I found the following code to fix this but I don't know where to place it:
private void settings_window_FormClosing(object sender, FormClosingEventArgs e)
{
this.Hide();
e.Cancel = true; // Do not close the form.
}
You can avoid storing references of Forms and use a simple generic method that shows a Form when an instance of it already exists or creates a new one (and shows it) when none has been created before:
private void ShowForm<T>() where T : Form, new()
{
T? f = Application.OpenForms.OfType<T>().SingleOrDefault();
if (f is null) {
f = new T();
f.FormClosing += F_FormClosing;
}
f.Show();
BeginInvoke(new Action(()=> f.WindowState = FormWindowState.Normal));
void F_FormClosing(object? sender, FormClosingEventArgs e)
{
e.Cancel = true;
(sender as Form)?.Hide();
}
}
When you need it, call as ShowForm<SomeFormClass>(), e.g.,
ShowForm<settings_window>()
Note:
This code uses a local method to subscribe to the FormClosing event.
You can use a standard method, in case this syntax is not available.
BeginInvoke() is used to defer the FormWindowState.Normal assignment. This is used only in the case you minimize a Form, then right-click on its icon in the TaskBar and select Close Windows from the Menu. Without deferring this assignment, the minimized Form wouldn't show up again.
When the starting Form closes, all other Forms close as well
This code supposes nullable is enabled (e.g., see object? sender). If nullable is disabled or you're targeting .NET Framework, remove it (e.g., change in object sender)
Is secondForm a private field of the main form class?
It should work then.
Alternative solution is to show it as as modal - ShowDialog()
Also if you want to save some data in your second form, just use some data initialization from constructor, then saving to first/parent form.
I think you need to create a new instance of the form each time you want to open it. It will create a new instance of the settings_window form each time the button is clicked.
private void settings_button_Click(object sender, EventArgs e)
{
// Create a new instance of the form
settings_window secondForm = new settings_window();
secondForm.Show();
}
Your code shows a class that you have named settings_window, which gives us a hint about what its intended use might be. In general, for a form that behaves "like" a settings window, that you can call multiple times using the same instance, you can declare a member variable using this pattern:
public partial class MainForm : Form
{
public MainForm()
{
InitializeComponent();
// Provide some means, like a menu or button, to show 'secondForm'
settingsMenu.Click += onClickSettingsMenu;
// Dispose the settings_form when the MainForm does.
Disposed += (sender, e) => secondForm.Dispose();
}
// By instantiating it here, its public default or persisted
// properties are immediately available, for example even
// while the main form constructs and loads the initial view.
settings_window secondForm = new settings_window();
private void onClickSettingsMenu(object? sender, EventArgs e)
{
if(DialogResult.OK.Equals(secondForm.ShowDialog()))
{
// Apply actions using the properties of secondForm
}
}
}
This is suitable for any form when you want to:
Repeatedly show and hide the form (e.g. a "Settings" form where the user can change the options multiple times).
Retrieve the default or the persisted properties of the form from the outset even if it's never been shown.
Use any of the form's public properties (e.g.
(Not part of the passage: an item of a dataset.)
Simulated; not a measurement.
{"formula": "AgAsO2", "space_group": "C2", "property": "piezoelectric response", "method": {"name": "r²SCAN, from the Berry phases and stresses of strained cells, the Born charges and the vibrations at Γ, at 0 K", "program": "dft", "known_error": "In our tests of r²SCAN on three crystals like wurtzite, d₃₃ was 2 to 20% from the measured one, and a soft crystal's coefficients, or those whose electrons' and atoms' parts largely cancel, can be much further off."}, "notes": ["The coefficients are the independent ones of one domain, in Voigt's notation, with x along a and y in the plane of a and b. e is for a held strain, and d for a free crystal. Both change sign in the inverted crystal.", "The remaining notes are on the crystal's structure and ground state.", "r²SCAN puts Cu's and Ag's filled d levels too high, so such a compound's gap is typically 0.8 to 1.5 eV too narrow, and can close."], "values": {"largest_longitudinal_e_C_per_m2": 0.7, "largest_longitudinal_d_pC_per_N": 12.4, "largest_shear_d_pC_per_N": 14.6, "size_of_hydrostatic_d_pC_per_N": 6.5, "largest_longitudinal_g_mV_m_per_N": 118, "largest_thickness_coupling_k2_percent": 6.5, "largest_shear_thickness_coupling_k2_percent": 3.9, "largest_clamped_film_e31f_C_per_m2": 0.3, "largest_harvesting_figure_GPa": 1.2, "e_C_per_m2": {"e14": -0.11, "e16": -0.06, "e21": -0.08, "e22": -0.7, "e23": -0.11, "e25": -0.04, "e34": -0.02, "e36": 0.01}, "d_pC_per_N": {"d14": -8.9, "d16": -7.5, "d21": 5.1, "d22": -12.4, "d23": 0.7, "d25": -5.0, "d34": -1.2, "d36": -0.3}, "elastic_constants_GPa": {"C11": 80.4, "C12": 36.9, "C13": 41.2, "C22": 72.5, "C23": 30.5, "C33": 74.8, "C44": 19.8, "C55": 14.8, "C66": 19.0, "C15": 13.8, "C25": 2.6, "C35": 0.1, "C46": -9.2}}, "structure": {"cell": {"a": 9.373, "b": 4.515, "c": 6.743, "beta": 110.75}, "sites": [["Ag", "4c", 0.1142, 0, 0.3272], ["As", "4c", 0.1657, 0.9406, 0.8324], ["O", "4c", 0.2131, 0.5579, 0.9033], ["O", "4c", 0.2255, 0.4964, 0.3197]], "relaxed_in": "r²SCAN", "starting_structure": "a calculated one from the Materials Project"}, "ground_state": {"method": "r²SCAN", "program": "dft", "energy_above_hull_meV_per_atom": 53, "magnetic_order": "none"}, "notes_on_the_results": {"notes": ["The longitudinal e is largest in size along b, at −0.70 C/m². Of that, +0.41 comes from the electrons with the atoms held, and −1.11 from the atoms' shifts.", "A plate's most nearly longitudinal thickness vibration has a coupling k² of up to 6.5%, with the plate's normal along b. Along it, the static permittivity with the cell held is 10.8, and the stiffness against stretching is 72 GPa. A shear thickness vibration's k² is up to 3.9%, with the normal along (x, y, z) = (−0.58, 0.79, 0.21). Its motion is along (x, y, z) = (0.62, 0.58, −0.53), with an e of 0.24 C/m² in size and a stiffness at zero field of 17.0 GPa. The static permittivity along that normal is 9.4.", "In a film that its substrate holds in the plane, the transverse coefficient e₃₁,f, which is the charge on its faces for a stretch in the plane, is up to 0.30 C/m² in size, with the film's normal along (x, y, z) = (−0.66, 0.52, 0.53). With that normal, e₃₁,f is −0.30 C/m² for a stretch along (x, y, z) = (0.16, 0.80, −0.58), against −0.02 for one across that. Of the −0.30, +0.21 comes from the electrons with the atoms held, and −0.51 from the atoms' shifts. The harvesting figure e₃₁,f²/ε is up to 1.2 GPa, with the normal along (x, y, z) = (−0.74, 0.49, 0.46), where e₃₁,f is 0.29 C/m² in size and the film's relative permittivity is 8.4.", "In size, the largest longitudinal d is 12.4 pC/N, along b. The largest voltage coefficient g of a plate with electrodes on its faces, which is d over the free crystal's permittivity, both along its normal, is 118 mV m/N, along b. The largest shear coefficient of any cut is 14.6 pC/N in size, with the field along (x, y, z) = (−0.60, 0.77, 0.19), and the shear in a plane that contains the field. The hydrostatic coefficient, which is the polarisation that an equal pressure on all sides gives, is 6.5 pC/N in size. For a field along the polar axis, in whichever sense gives the larger result, the least of the three principal strain coefficients is −6.3 pC/N."]}, "run_times": {"this_property": ["r²SCAN DFPT Γ-point phonons, permittivity and Born charges with their ground state (8 atoms, 120 k-points, further k-points of its own for the field's response): 57 s on 4 vCPUs (Intel Xeon 6975P-C).", "r²SCAN single point with Berry-phase polarisation, 9 runs (8 atoms, 144 k-points): 18 to 50 s each on 4 vCPUs (Intel Xeon), summing to 4.9 min.", "Together these used 23 vCPU-minutes."]}}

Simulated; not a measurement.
{"material": "amorphous As₃₁Sb₁₄Te₅₅", "family": "chalcogenide glasses", "design": {"Ge": 0, "As": 31, "Sb": 14, "Si": 0, "Ga": 0, "chalcogens": {"Te": 100}}, "nominal_atomic_percent": {"As": 31, "Sb": 14, "Te": 55.0}, "method": "One small cell of this glass, which a learned potential quenched from the melt. r²SCAN-D3 in the DFT code relaxed the atoms without spin, in a cell whose volume the potential had set, and HSE06 was run on the result. A gap lies between a cell's highest filled and lowest empty levels at Γ. The gap without tail states leaves about four orbitals per hundred atoms out of each band. The formation energy is from the elements' crystals, with no correction. The quench is many orders of magnitude faster than any real melt's, and the glass has no hydrogen or pores, so a deposited film may be denser or lighter. This composition may crystallise or unmix when it is really melted. In tests r²SCAN-D3 lowered the potential's resting cells by 20 to 75 meV/atom, so the potential's structures are approximate. No glass with Sb and without Ge was compared with measurements. In such selenides this potential has given Sb four Se at 2.72 Å, where measured Ge–Ga–Sb–Se glasses have three at 2.58 Å, so this network may be its artefact.", "check_against_measurements": "None of these values has been checked against measurements.", "atoms_in_the_cell": {"As": 24, "Sb": 12, "Te": 44}, "shows_crystalline_order": false, "formation_energy_ev_per_atom": 0.077, "r2scan_gap_ev": 0.374, "r2scan_gap_without_tail_states_ev": 0.882, "hse06_gap_ev": 0.521, "hse06_gap_without_tail_states_ev": 1.165, "relaxation": {"converged": true, "steps": 12, "energy_change_ev": -2.197, "largest_force_left_ev_per_angstrom": 0.047}, "structure_from_the_learned_potential": {"cubic_cell_side_angstrom": 13.759, "positions_angstrom": {"As": [[3.559, 11.619, 0.359], [2.756, 0.814, 8.729], [3.811, 10.634, 7.773], [2.573, 10.717, 2.463], [2.726, 8.723, 13.089], [3.113, 6.929, 6.734], [5.885, 10.934, 0.908], [6.263, 13.133, 2.031], [3.312, 10.985, 10.185], [11.123, 2.741, 1.024], [11.146, 9.475, 10.757], [4.926, 2.141, 8.489], [9.368, 4.305, 0.205], [3.907, 0.108, 1.433], [11.289, 10.915, 8.631], [10.605, 6.024, 2.71], [3.911, 13.357, 10.578], [11.915, 0.677, 7.053], [11.398, 13.033, 9.931], [5.776, 2.321, 12.242], [1.932, 8.928, 7.682], [11.748, 7.989, 3.7], [2.709, 12.995, 3.452], [9.207, 3.338, 11.715]], "Sb": [[9.169, 8.069, 7.504], [10.846, 5.424, 10.12], [0.089, 13.591, 2.826], [0.984, 7.028, 10.202], [10.149, 2.294, 4.023], [10.884, 6.67, 13.712], [6.77, 4.81, 4.641], [13.017, 4.858, 6.822], [12.575, 8.879, 1.256], [9.235, 12.261, 5.15], [2.482, 4.583, 13.409], [0.847, 0.7, 12.578]], "Te": [[1.228, 2.106, 1.516], [9.939, 5.212, 5.552], [9.593, 10.483, 1.365], [1.44, 7.605, 1.373], [8.658, 5.002, 8.143], [8.835, 9.565, 3.938], [4.769, 9.705, 3.605], [0.248, 12.868, 10.092], [5.051, 3.584, 0.668], [2.493, 12.677, 6.816], [6.166, 13.741, 9.316], [9.307, 1.247, 6.661], [5.732, 1.743, 6.022], [11.989, 1.848, 12.409], [0.899, 9.551, 5.357], [4.737, 7.272, 1.973], [10.554, 11.67, 12.081], [3.892, 4.754, 3.877], [5.906, 12.414, 4.543], [3.187, 2.278, 4.98], [12.091, 12.071, 5.744], [13.375, 5.399, 12.097], [1.975, 4.855, 7.962], [12.783, 4.493, 2.125], [10.08, 13.482, 2.633], [8.789, 8.232, 10.421], [3.677, 6.612, 11.685], [8.43, 8.23, 13.637], [12.265, 3.195, 9.058], [2.402, 2.829, 11.181], [6.877, 4.431, 11.031], [0.327, 6.905, 4.471], [8.735, 11.039, 8.049], [13.203, 2.123, 5.231], [6.58, 8.179, 6.256], [5.566, 9.783, 10.887], [7.494, 2.677, 2.926], [6.754, 11.856, 12.308], [7.444, 6.658, 2.528], [5.165, 7.074, 8.374], [0.019, 12.029, 0.462], [8.069, 1.218, 12.961], [0.486, 9.395, 11.806], [12.318, 7.366, 8.347]]}}, "structure_relaxed_by_dft": {"cubic_cell_side_angstrom": 13.759, "positions_angstrom": {"As": [[3.428, 11.294, 0.67], [2.924, 0.752, 8.679], [3.723, 10.508, 7.946], [2.16, 10.605, 2.724], [2.737, 8.61, 12.862], [3.142, 6.941, 6.759], [5.72, 10.706, 1.472], [6.079, 13.022, 2.362], [3.319, 10.973, 10.376], [11.091, 2.956, 1.09], [10.995, 9.632, 10.863], [5.306, 1.522, 8.34], [9.275, 4.443, 0.2], [3.691, 13.605, 1.646], [11.522, 10.817, 8.64], [10.82, 6.371, 2.391], [4.066, 13.321, 10.573], [12.212, 0.799, 6.909], [11.52, 13.084, 9.756], [5.738, 2.695, 11.647], [1.866, 8.814, 7.868], [12.027, 8.202, 3.504], [2.526, 12.892, 3.691], [9.316, 3.603, 11.657]], "Sb": [[9.092, 8.01, 7.466], [10.973, 5.418, 9.986], [13.684, 13.595, 3.022], [0.901, 6.808, 10.138], [10.147, 2.272, 3.962], [10.621, 6.751, 13.468], [6.737, 4.742, 4.57], [13.022, 4.888, 6.682], [12.592, 9.095, 0.985], [9.455, 12.263, 5.074], [2.575, 4.349, 13.52], [0.72, 0.791, 12.785]], "Te": [[1.092, 2.256, 1.645], [9.958, 5.248, 5.375], [9.438, 10.417, 1.437], [1.43, 7.692, 1.151], [8.693, 5.07, 7.917], [9.14, 9.516, 4.149], [4.362, 9.584, 3.935], [0.297, 12.862, 10.29], [5.117, 3.284, 0.369], [2.418, 12.544, 6.981], [6.264, 12.986, 9.127], [9.549, 1.345, 6.639], [6.059, 1.559, 5.806], [11.758, 1.68, 12.595], [0.582, 9.478, 5.679], [4.565, 7.312, 2.132], [10.345, 11.996, 11.857], [3.892, 4.624, 3.733], [5.971, 12.395, 4.931], [3.379, 2.264, 5.232], [12.348, 12.163, 5.655], [13.268, 5.462, 12.148], [1.998, 4.851, 7.871], [12.916, 4.644, 2.004], [10.149, 13.509, 2.49], [8.723, 8.336, 10.342], [3.595, 6.365, 11.602], [8.253, 8.448, 13.627], [12.373, 3.217, 8.936], [2.066, 2.753, 11.241], [7.092, 4.95, 11.066], [0.599, 6.971, 4.374], [9.047, 11.09, 7.88], [13.4, 2.307, 5.128], [6.501, 8.499, 6.434], [5.711, 10.029, 11.068], [7.508, 2.532, 2.957], [6.462, 11.973, 12.875], [7.233, 6.691, 2.566], [5.114, 7.189, 8.484], [13.686, 11.758, 0.803], [8.012, 1.328, 11.967], [0.667, 9.487, 11.421], [12.297, 7.405, 8.38]]}}, "run_times": ["a learned potential's quench at 0.5 K/ps in LAMMPS, 4 melts to a run, 4 runs (400 atoms): 5,072 to 5,551 s each on 4 vCPUs (AMD EPYC).", "a learned potential's quench of 6 small cells in LAMMPS (80 atoms): 220 s on 4 vCPUs (AMD EPYC).", "r²SCAN-D3 relaxation, 6 runs (80 atoms): 167 to 404 s each on 16 vCPUs (AMD EPYC, Intel Xeon).", "r²SCAN-D3 single point, 6 runs (80 atoms): 10 to 20 s each on 16 vCPUs (AMD EPYC, Intel Xeon).", "HSE06 single point, 6 runs (80 atoms): 53 to 77 s each on 16 vCPUs (AMD EPYC, Intel Xeon)."]}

GameLevel, SortType etc.) at any given moment while the app is running, even if the form isn't currently visible.
Display the form modally meaning that "no input (keyboard or mouse click) can occur except to objects on the modal form".
The reason it works is that calling ShowDialog (unlike calling Show) intentionally does not dispose the window handle, and this is to support of this very kind of scenario. The app is then responsible for disposing the resource when the app closes.
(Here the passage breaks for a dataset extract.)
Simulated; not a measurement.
{"formula": "BiInTeO6", "space_group": "P-31c", "property": "lattice thermal conductivity", "of": {"temperature_K": 600}, "method": {"name": "the phonons' Boltzmann equation with three-phonon, four-phonon and isotope scattering, and wave-like tunnelling between branches, on forces from r²SCAN", "program": "The DFT code, phono3py 4.13 and FourPhonon 1.3, with our own scripts for the force constants", "known_error": "In our test of r²SCAN near 300 K on 44 crystals that are bonded in three dimensions, it lay typically 13% above single crystals' measured values and 50% above polycrystals', and one in ten was off by a factor of 2."}, "notes": ["The crystal is taken as perfectly ordered, and any mixing of its elements on one kind of site, as in a solid solution, would usually lower the conductivity, and greatly if their masses differ widely.", "The conductivity is a mean over directions, for the perfect lattice as it is at 0 K, whether or not that survives to this temperature.", "The force constants were fitted to the forces in 78 randomly displaced supercells, with Born charges found by perturbation theory with r²SCAN.", "The strongest bonds set the cubic forces' share, which says little of a loosely held atom.", "The carriers' medians are weighted by the heat that each mode carries, and that of the free path needn't be the product of the other two. These medians follow whichever modes still carry the heat, so more scattering can raise them.", "Branches are counted from the lowest at each wavevector.", "The phonons' mesh has 405 wavevectors, and a listed mode's share of the heat is that of all its equivalent wavevectors together. The modes nearest Γ also stand for the longer waves that the mesh misses, so their shares, and those of the lowest frequencies, depend on the mesh.", "Tunnelling between branches is in the conductivity, and is left out of the shares of the heat and of the medians.", "Wavevectors q are in the reciprocal axes of the conventional cell.", "The vibrations are calculated without spin–orbit coupling, which can shift them with such heavy atoms.", "The remaining notes are on the crystal's structure and ground state.", "With spin–orbit coupling a gap in r²SCAN is usually too narrow, so it needn't be nearer the real one than the gap without."], "values": {"conductivity_W_per_m_K": 2.2, "conductivity_by_axis_W_per_m_K": {"a": 2.3, "b": 2.3, "c": 2.0}, "isotopically_pure_conductivity_W_per_m_K": 2.2, "conductivity_in_100_nm_grains_W_per_m_K": 1.9, "conductivity_by_axis_within_one_100_nm_grain_W_per_m_K": {"a": 2.0, "b": 2.0, "c": 1.8}, "frequency_below_which_heat_is_carried_in_100_nm_grains_cm-1": {"50%": 60, "90%": 420}, "percent_of_heat_by_the_lowest_three_branches_in_100_nm_grains": 53, "lattice_thermal_diffusivity_mm2_per_s": 0.8, "isochoric_heat_capacity_MJ_per_m3_K": 2.79, "heat_carriers": {"median_free_path_nm": 10, "median_speed_km_per_s": 2.3, "median_lifetime_ps": 4.5, "percent_of_heat_capacity_that_carries_half_the_heat": 1.0}, "frequency_below_which_heat_is_carried_cm-1": {"50%": 55, "90%": 343}, "percent_of_heat_by_frequency_cm-1": {"0 to 100": 73, "100 to 200": 11, "200 to 300": 4, "300 to 400": 2, "400 to 500": 4, "500 to 600": 4, "over 600": 1}, "percent_of_heat_by_branch": {"1": 25, "2": 16, "3": 19, "4": 3, "5": 6, "6": 1, "7 to 54": 29}, "modes_that_carry_the_most_heat": [{"branch": 3, "at": "q = (1/9, 0, 0)", "equivalent_wavevectors": 6, "frequency_cm-1": 46, "speed_km_per_s": 5.5, "lifetime_ps": 8.6, "percent_of_heat": 6.9}, {"branch": 1, "at": "q = (1/9, 0, 1/5)", "equivalent_wavevectors": 12, "frequency_cm-1": 26, "speed_km_per_s": 2.5, "lifetime_ps": 25, "percent_of_heat": 6.7}, {"branch": 3, "at": "q = (1/9, 0, 1/5)", "equivalent_wavevectors": 12, "frequency_cm-1": 55, "speed_km_per_s": 4.8, "lifetime_ps": 5.1, "percent_of_heat": 5.1}, {"branch": 1, "at": "q = (1/9, 0, 0)", "equivalent_wavevectors": 6, "frequency_cm-1": 20, "speed_km_per_s": 2.4, "lifetime_ps": 33, "percent_of_heat": 5.0}, {"branch": 2, "at": "q = (1/9, 0, 1/5)", "equivalent_wavevectors": 12, "frequency_cm-1": 30, "speed_km_per_s": 3.0, "lifetime_ps": 10, "percent_of_heat": 4.0}, {"branch": 1, "at": "q = (1/9, 0, 2/5)", "equivalent_wavevectors": 12, "frequency_cm-1": 37, "speed_km_per_s": 2.2, "lifetime_ps": 15, "percent_of_heat": 2.4}, {"branch": 2, "at": "q = (1/9, 0, 0)", "equivalent_wavevectors": 6, "frequency_cm-1": 26, "speed_km_per_s": 3.1, "lifetime_ps": 8.9, "percent_of_heat": 2.2}, {"branch": 3, "at": "q = (0, 0, 1/5)", "equivalent_wavevectors": 2, "frequency_cm-1": 30, "speed_km_per_s": 4.3, "lifetime_ps": 13, "percent_of_heat": 1.9}], "heat_capacity_weighted_anharmonic_linewidth_percent_of_frequency": 3.8, "cubic_forces_at_classical_thermal_displacements_percent_of_harmonic": 20, "four_phonon_percent_of_heat_carrying_phonons_scattering": 15, "tunnelling_percent_of_conductivity": 22}, "structure": {"cell": {"a": 5.42, "c": 9.764}, "sites": [["Bi", "2b", 0, 0, 0], ["In", "2c", "1/3", "2/3", 0.25], ["Te", "2d", "2/3", "1/3", 0.25], ["O", "12i", 0.0312, 0.378, 0.6386]], "relaxed_in": "r²SCAN", "starting_structure": "a calculated one from the Alexandria database"}, "ground_state": {"method": "r²SCAN", "program": "dft", "energy_above_hull_meV_per_atom": 22, "magnetic_order": "none"}, "notes_on_the_results": {"notes": ["The conductivity would be 15% higher without four-phonon scattering, and unchanged in the relaxation-time approximation.", "Our own correction for the longest sound waves, which phono3py's mesh samples poorly, gives 11% of the conductivity.", "The grains' walls are taken to scatter every phonon. The conductivity in grains includes 0.49 W/(m K) of tunnelling, which was calculated again with the walls' scattering added to the modes' widths. The values by axis within one grain include tunnelling.", "Tunnelling isn't calculated again for the mean values without four-phonon scattering and with one isotope of each element, but is held at 0.49 W/(m K).", "By the fitted force constants, the lowest optical mode at Γ is 77 cm⁻¹, moving the atoms mostly perpendicular to c, with 98% of its kinetic energy on Bi; and the lowest mode of the waves that double the cell, at M, is 34 cm⁻¹, with 50% of its kinetic energy on Bi, 35% on In and 10% on O. Under 40 cm⁻¹ the fit can be off by tens of cm⁻¹, and can hide a weak instability. A mode can be low because its atoms are heavy, so these shares needn't show which atom is held most loosely.", "A separate calculation of its harmonic spectrum, by frozen waves, found no imaginary mode at its own wavevectors.", "The remaining notes are on the crystal's structure and ground state.", "Without spin–orbit coupling, a wide gap in r²SCAN of an oxide of Bi is typically within about 10% of the measured edge of absorption."]}, "run_times": {"this_property": ["Drawing of randomly displaced supercells: 2 s on 4 vCPUs (AMD EPYC).", "r²SCAN single point, 76 runs: from 5 s (54 atoms, 2×2×2 k-mesh) to 31 s (90 atoms, 2×2×2 k-mesh) on 16 vCPUs (AMD EPYC), summing to 18 min.", "r²SCAN single point, 6 runs (54 atoms, 6 k-points): 18 to 21 s each on 4 vCPUs (AMD EPYC), summing to 2.0 min.", "r²SCAN DFPT permittivity and Born charges with their ground state (18 atoms, 75 k-points, further k-points of its own for the field's response): 25 s on 16 vCPUs (AMD EPYC).", "phono3py and FourPhonon, phonon Boltzmann transport with three-phonon scattering and randomly sampled four-phonon processes, after a fit of force constants to given forces (18 atoms, 405 three-phonon q-points): 4.7 min on 16 vCPUs (AMD EPYC).", "Together these used 6.2 vCPU-hours."]}}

The Microsoft documentation for ShowDialog explains how this works.
Unlike non-modal forms, the Close method is not called by the .NET Framework when the user clicks the close form button of a dialog box or sets the value of the DialogResult property. Instead the form is hidden and can be shown again without creating a new instance of the dialog box. Because a form displayed as a dialog box is hidden instead of closed, you must call the Dispose method of the form when the form is no longer needed by your application.
Related
I'm working on a c# program and I want a panel to appear on a form when a button is clicked in another. So when the add button is clicked on form2 the panel requesting the details for this to be possible will be displayed on form 1.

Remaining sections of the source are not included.